-- Extract --
--------------------

The Generalized Poisson (GP) regression is a very flexible statistical model for count outcomes in that it can accommodate both over-dispersion and under-dispersion, which makes it a very practical modeling approach in real-world problems and is considered a serious contender for the Quasi-Poisson regression.
Prob(Y) = Alpha / Y! * (Alpha + Xi * Y) ^ (Y – 1) * EXP(-Alpha – Xi * Y)
E(Y) = Mu = Alpha / (1 – Xi)
Var(Y) = Mu / (1 – Xi) ^ 2
While the GP regression can be conveniently estimated with HMM procedure in SAS, I’d always like to dive a little deeper into its model specification and likelihood function to have a better understanding. For instance, there is a slight difference in GP model outcomes between HMM procedure in SAS and VGAM package in R. After looking into the detail, I then realized that the difference is solely due to the different parameterization.

--------------------

-- Activity --
Using the text on Generalized Poisson regression, answer these questions:
1. Which regression is the GP regression considered a serious contender for?
2. Which SAS procedure can conveniently estimate the GP regression?
3. What is the difference in GP model outcomes between SAS and R solely due to?

-- Data excerpts --
--------------------

Calculated properties

| formula | space group | system | theory | remark | result |
|---|---|---|---|---|---|
| tungsten molybdenum oxide (WMoO6) | Cmcm, orthorhombic | substitutional vanadium impurity at the W site, 1 of 4 replaced | GGA-PBEsol | - | calculated widest gap near the Fermi level 0.288 eV; calculated gap between filled and empty levels 0.000 eV |
| hafnium molybdenum tungsten nitride (Hf3Mo2WN6) | P3, trigonal | - | r²SCAN | - | density of states within about 0.4 eV of the Fermi level 0.165 states/eV per atom |
| AuCu3-type ScIn3 | Pm-3m | (111) surface, 10.3 Å film | LDA | doubtful: it includes the strain energy of another functional's geometry | surface energy 0.83 J/m2 |
| Ge2Si3 | C2/m | (100) surface, 5.7 Å film, hydrogen-capped | GGA-PBE | - | ionization potential 4.93 eV |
DFT results

Compound  Space group  Functional  Theoretical smallest direct gap [eV]
GeInSbSe  P3m1  TPSSh  0.758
{"formula": "Ru(0001) (clean surface)", "case": "surface Ru atom (bonded to 9 Ru, and to 2 O of the adsorbate; 0.1 Å above the adsorbate-free surface's top heavy atom) beside reacted O2 (split into 2 × O (on Ru)), areal coverage of 0.99 per square nanometer", "xc": "r²SCAN+rVV10", "remark": "other products may be lower", "shortest Ru–Ru bond [Å]": 2.61, "maximum bond distance r_max(Ru–Ru) [Å]": 2.84, "shortest Ru–O bond length to the adsorbate [Å]": 2.02, "maximum Ru–O bond distance to the adsorbate [Å]": 2.03}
Mg2ZnO3 in Immm by DD-RSH-CAM with spin-orbit coupling → calculated smallest vertical gap relative to the band gap Eg, both from DD-RSH-CAM 0.41 eV
Zr2Nb4In in P4/nmm by r2SCAN+rVV10 → volume 19.9 Å^3/atom
In4SeS4 in I4/m by GGA-PBEsol → magnetic moment 0.00 μB/atom
NiAs-type MgTe by G₀W₀@r2SCAN (with r2SCAN's spin-orbit coupling added) → calculated spin-orbit-corrected G0W0 minimum direct gap 3.16 eV, calculated Eg,dir − Eg (G0W0+SOC) 1.32 eV
Ag2InBO4 in I-4 by HSE → calculated VBM–CBM gap 1.40 eV
Na2GaAlSn4 in P21, temperature: 900, bands: hse06, carriers: electrons, doping: 19 by AMSET without the carriers' screening of phonons (r2SCAN's bands fitted to HSE06's, with spin-orbit coupling) → fraction of electron scattering due to polar phonons in the pure crystal at 900 K 90 %, polar optical phonon scattering rate of electrons in the pure crystal at 900 K 27.5 per ps, S (AMSET, ne = 10¹⁹ cm⁻³, T = 900 K) -265 μV/K
Sr3Sc2Si3O12 in Ia-3d by r2SCAN0 → volume 12.2 Å^3/atom
HfTa10Nb3C7 in P3 by r2SCAN, intrinsic part, bands filled at 300 K → spin Hall conductivity (r2SCAN) -1163 ħ/e S/cm, SHC for spin along the spin-current direction (r2SCAN) 93 ħ/e S/cm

DFT results

| compound | symmetry | theory | average electron effective mass [m_e] |
|---|---|---|---|
| C₁₃H₁₂ClN₃O₃ | Cc | r2SCAN+rVV10 | 12.00 |
| Cs2HgPo | Fm-3m | r2SCAN+rVV10 | 0.32 |
| Sn₂P₂S₆ | C2/m | r2SCAN+rVV10 | 0.48 |
| Tl3Tb2HoSe6 | C2/m | r2SCAN+rVV10 | 0.72 |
DFT results

SrTi$_{2}$HfO$_{6}$ in P4/mmm, No. 123; DFT (PBE); N(E) within ~0.2 eV of E$_{F}$: 0.479 states/eV per atom
In$_{3}$AlSb$_{2}$P$_{2}$ in Amm2, No. 38; PET-OMat-S+D3(BJ) (machine-learned potential); min. optical phonon freq. at Γ (imag. as negative): 34.34 cm-1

DFT results

Compound, Symmetry, Method, Ratio of absorption cross-section to particle volume for a small sphere suspended in water at wavelengths of 400 to 700 nm [μm²/μm³], Ratio of absorption cross-section to particle volume for a small sphere suspended in water at wavelengths of 700 to 1350 nm [μm²/μm³]
tetragonal Y2Pt3GeSi4, P-4m2, DFT (r2SCAN), 14, 5.9
MgPd6As, P4/mmm, DFT (r2SCAN), 12, 3.8
cubic PdCuAuZn, F-43m, DFT (r2SCAN), 31, 2.8
HfRuGa5, P4/mmm, DFT (r2SCAN), 15, 6.9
Simulation summary

Cu3Al in #194 by EAM (force field) → mean atomic volume 11.6 Å³/atom
Sr3Ag2In9 in C2/m, neutral In-on-Sr antisite (17-fold site), 28-atom cell by EV93 → D(E) averaged from about 0.4 eV below to about 0.4 eV above EF 0.328 states/eV per atom
BeNaAgSiSe4 in #82 by WC (remark: doubtful: it includes the strain energy of another functional's geometry) → ΔEf -0.57 eV per atom
ruthenium, neutral H interstitial defect, 36-atom host supercell by GGA-PBEsol → D(E) averaged from about 0.4 eV below to about 0.4 eV above EF 0.747 states/eV per atom
ZrTiNbN3 in #15 by r2SCAN meta-GGA → lattice parameter a 5.397 Å, lattice parameter b 9.421 Å, unit-cell parameter c 5.395 Å
Hf5C4N(110) surface in #87, 10.3 Å thick by r2SCAN meta-GGA → average nearest-neighbor distance ⟨dNN⟩ 2.187 Å, slab thickness d between the centres of the outermost atoms 9.159 Å, shortest interatomic distance 2.087 Å
Sr4Mg3 in Cmmm, Cd substituting for Mg, 1 in 12 by HISS → D(E) averaged from about 0.4 eV below to about 0.4 eV above EF 0.864 states/eV per atom
Cd3Hg2SeTe4 in R3m, (11-20) surface, 6.8 Å film by PBEsol+D3(BJ) → VBM depth below vacuum 5.23 eV
Ac2CoCuO6 in #12, neutral vacancy on the Cu sublattice, 40-atom host supercell by GGA-PBEsol (remark: doubtful) → total magnetic moment per cell 6.658 μB
YAgS2 in C2/m, (110) surface, 11.5 Å film by HISS+SOC → calculated E_gap 3.70 eV
barium triselenide(001) surface in #63, 14.6 Å thick by HSE06 hybrid DFT → calculated smallest direct gap 1.380 eV [observed: bulk BaSe3 (P-421m): smallest direct gap = 1.7 eV (powder, optical absorption edge)]
Pb2SnSSe2(11-20) surface in #164, 4.2 Å thick by SG4 (remark: doubtful: it includes the strain energy of another functional's geometry) → surface formation energy 0.23 J/m^2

--------------------

-- Your response --
1. The Quasi-Poisson regression.
2. The HMM procedure.
3. The different parameterization.